Problems to solve |
1. According to the text on click fraud attacks, what kind of metrics was the advanced methodology that unearthed the AOL proxy fraud based on?
2. List every phrase in the text on click fraud attacks that begins with the word "over" and gives a period of time.
*** Text for analysis Section Begins ***
Spiralup's exponential traffic growth:




Sunday, April 22, 2007

Click Fraud Attacks: Emerging Trends

Click fraud attacks have become significantly more sophisticated over the last few months. At the same time, click fraud detection systems are becoming increasingly more efficient to detect smart attacks. Here, we describe three cases that were caught by Authenticlick over the last seven days.
  • Bogus Conversions

    Over a period of several months, a single distribution partner generating well over 1% of the traffic from the leading search engine network was responsible for up to 15% of the downstream conversions. All these conversions were found to be fake. The distribution partner in question was targeting advertisers where conversions consist of filling up a web form. These advertisers are an easy target for smart fraudsters. In addition to generating bogus conversions, the culprit operated from abroad and experienced an usually fast rate of exponential growth over the last two years.

  • Fraud through AOL and other "good proxies"


    Another fraud case was identified last week, generating a large proportion of clicks from known good proxies including AOL. This type of scheme is more difficult to detect. Authenticlick was able to unearth the fraudulent activity thanks to advanced methodology based on network topology metrics. It is interesting to note that the fraud scheme was detected, even though the data submitted by the search engine did not include any information about the user agent.
*** Text for analysis Section Ends ***
*** Information supplied Section Begins ***
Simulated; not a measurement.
{"formula": "LaPd8", "space_group": "I4/mmm", "property": "Bader charges", "method": {"name": "r²SCAN, with Bader's analysis of the density", "program": "our DFT code", "known_error": "In our tests on over 100 crystals, our DFT code's and VASP's mean charges of an element differed by 0.01 e in the median, and by about 0.3 e at most, in perchlorates, where our DFT code's match a calculation with all the electrons."}, "notes": ["Sites are numbered by element in the order of the structure's list, and are given only where an element's atoms differ by 0.05 e or more.", "A Bader charge is not an oxidation state: in a salt it's usually smaller, and in an alloy it also counts how the atoms share the space.", "Our own script averages the atoms' charges, and gives any maximum of the density on a bond between two like atoms of a non-metal or metalloid to those atoms.", "Electrons between the atoms, as in an electride, count as an atom's unless the density has a maximum there."], "structure": {"cell": {"a": 8.586, "c": 4.032}, "sites": [["La", "2a", 0, 0, 0], ["Pd", "8h", 0.3265, 0.3265, 0], ["Pd", "8i", 0.3393, 0, 0]], "relaxed_in": "r²SCAN", "starting_structure": "a calculated one from the Alexandria database"}, "values": {"mean_charges_e": {"La": 1.45, "Pd": -0.18}, "charges_of_unlike_sites_e": {"Pd1": -0.23, "Pd2": -0.13}, "mean_basin_volumes_Å3": {"La": 17.4, "Pd": 16.4}}, "ground_state": {"method": "r²SCAN", "program": "our DFT code", "energy_above_hull_meV_per_atom": 49, "magnetic_order": "none"}, "run_times": {"this_property": ["Our DFT code, r²SCAN single point with Bader charges (9 atoms, 648 k-points): 28 s on 4 vCPUs (AMD EPYC)."]}}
*** Information supplied Section Ends ***
Exercise solutions |
1. Network topology metrics.

2. "over the last few months", "over the last seven days", "Over a period of several months" and "over the last two years"